Two young entrepreneur discuss their start-up ventures and the risks attached (and the benefits gained) from going solo
Written on 8/21/09

Joshua Prince

Joshua Prince: 23-year old director of Bella Stone

Prince set up his consultancy after being made redundant at CB Richard Ellis.

When meeting clients he often gets asked about his age. To make matters tougher, he has not been to university and does not belong to a ‘property family’.

However, with five years’ experience, he is confident about winning work. ‘Being in a large agency helps when you are dealing with large corporates,’ he says. ‘But when dealing with individual investors, as long as you can prove your services, it doesn’t matter.’

His first job on leaving school was with an east London developer, Aitch Group. After three years he joined CBRE.

He says: ‘I don’t have the security of a salary, but the fee I earn is for myself and not a company.’

It cost Prince close to £1,500 to form Bella Stone – including company registration fees, installing a phone line in the office, having business cards printed and subscribing to industry magazines. He wants to keep his costs low and so has already rented out his flat and moved in with his parents.
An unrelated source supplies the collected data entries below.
Simulation summary

1. tetragonal LuMo5 (space group P4/mmm), -1% uniaxial strain along [100]: DFT-r2SCAN theoretical VBM–CBM gap 0.00 eV
2. orthorhombic BaSnSSe (space group Pmm2), on the lattice of SrSnSSe: DFT-HSE06 theoretical VBM–CBM gap 0.42 eV
3. tetragonal AlTaO4 (space group I41md): PBEsol0+SOC theoretical VBM–CBM gap 5.05 eV
4. Ge3SiO8 (space group R-3): LAK theoretical VBM–CBM gap 2.85 eV
5. trigonal AgScMnCl6 (space group P312): revPBE0 theoretical VBM–CBM gap 4.90 eV
6. Pt3Au2 (space group P-3m1): LDA (VWN) theoretical VBM–CBM gap 0.00 eV
7. orthorhombic Ir5Si (space group Cmmm): vdW-DF-cx theoretical VBM–CBM gap 0.00 eV
8. trigonal Ac2NOCl (space group P3m1): HSE12 theoretical VBM–CBM gap 3.06 eV
9. tetragonal CaAuRuSi2 (space group I-4m2): DFT-HSE06 theoretical VBM–CBM gap 0.00 eV
10. hexagonal K2Be2PAs (space group P-6m2): DFT-HSE06 theoretical VBM–CBM gap 1.62 eV
11. rhombohedral In2Ga2Al3N7 (space group R3m): DFT-HSE06 theoretical VBM–CBM gap 1.74 eV
12. SrCaGe (space group F-43m), on the lattice of SrCaSi: GLLB-SC theoretical VBM–CBM gap 1.37 eV
13. InGaZnO4 (space group R3m): DFT-HSE06 theoretical VBM–CBM gap 3.01 eV [observed: InGaZnO4 (R-3m): band gap = 3.5 eV (single crystal)]
14. trigonal Sn2GeSi5 (space group P3m1): DFT-PBEsol theoretical VBM–CBM gap 0.00 eV
15. tetragonal NaLiH2 (space group P4/mmm): HSE06@PBE theoretical VBM–CBM gap 4.71 eV
16. Zn3Al (space group Pm-3m): rSCAN theoretical VBM–CBM gap 0.00 eV
17. monoclinic BaSr5Ga6 (space group Cm): SOGGA11 theoretical VBM–CBM gap 0.00 eV
18. rhombohedral Ba2AuP (space group R-3m): DFT-HSE06 theoretical VBM–CBM gap 1.20 eV
19. tetragonal Li2ZnSnTe4 (space group I-42m): DFT-HSE06 theoretical VBM–CBM gap 1.33 eV
20. Hf2PtS6 (space group P-3m1), +2% uniaxial strain along [11-20]: r2SCAN50+SOC theoretical VBM–CBM gap 3.87 eV
21. orthorhombic Ni2SeO (space group Fmmm): HISS (remark: doubtful) theoretical VBM–CBM gap 1.98 eV
22. V2CGe (space group P63/mmc), +2.25% shear strain between [1-100] and [11-20]: DFT-HSE06 theoretical VBM–CBM gap 0.00 eV [observed: unstrained V2CGe (MAX phase, P63/mmc): band gap = 0 eV (a metal, no gap)]
23. monoclinic SnHf2SiO8 (space group C2/m), on the lattice of SnGe2SiO8: DFT-HSE06 theoretical VBM–CBM gap 4.54 eV
24. rhombohedral Al5AsSb4 (space group R3m), -0.8% biaxial strain in the (0001) plane: LMBJ theoretical VBM–CBM gap 1.03 eV
25. monoclinic BiSeBr (space group P21/m): HSE06+D3 theoretical VBM–CBM gap 1.84 eV [observed: BiSeBr (Pnma): band gap = 1.5 eV (experimental value quoted from Springer Materials)]
26. orthorhombic Bi2SiO5 (space group Cmc21): revTPSS theoretical VBM–CBM gap 2.87 eV
27. monoclinic LiH3O2 (space group C2/m): DD-PBE0 theoretical VBM–CBM gap 9.57 eV
28. SrCaI4 (space group Cmmm): DFT-HSE06 theoretical VBM–CBM gap 4.55 eV
29. Zn2SnGeP4 (space group I-4), +1.2% shear strain between [100] and [001]: MN15 theoretical VBM–CBM gap 3.15 eV
30. rhombohedral Si2Br (space group R-3m), on the lattice of Si2Cl: r2SCAN+rVV10 theoretical VBM–CBM gap 1.11 eV
31. tetragonal GaMoO4F (space group P4/nmm), at 8 GPa: GW (G₀W₀@HSE06) theoretical VBM–CBM gap 5.97 eV
32. Tl3SbS3 (space group Cm), on the lattice of In3SbS3: DFT-HSE06 theoretical VBM–CBM gap 0.00 eV [observed: unstrained Tl3SbS3 (R3m): band gap = 1.48 eV (direct)]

Calculated properties

formula, case, theory, remark, electron affinity χ [eV]
Sn6MgZnO8, "sheet, +4% biaxial strain in its plane", PBEsol, doubtful, 2.4
Zn₃CoBr₈, free-standing 2D crystal, revTPSS, -, 5.4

‘What’s the worse that could happen?’ Prince asks. ‘My business will not take off. I’m only 23 years old and I don’t have the responsibility of a family. There is risk involved but if it comes through there will be big returns.’

Ross Kemp: 28-year old founder of Kingsbury

‘It’s a good opportunity for new companies to launch in this market,’ says Kemp. ‘The economic climate is changing and the way in which we do deals is changing. It’s a time when we can rewrite agency rules.’

Kemp is the founder of the investment and development agency he launched in April 2009 after he resigned from Acorn.

The contacts from his previous employment have helped him establish two or three new clients, one of which is Tottenham Hotspur Football Club.

To win clients he is relying on the reputation he has built up over nearly a decade in the industry.
Kemp bypassed university and went straight into a property career. With the years he has spent in the property industry, he feels it will stand him in good stead.

‘You cannot get a degree in making deals,’ he says. ‘The experience has progressed my career quicker than continuing a university education would have.’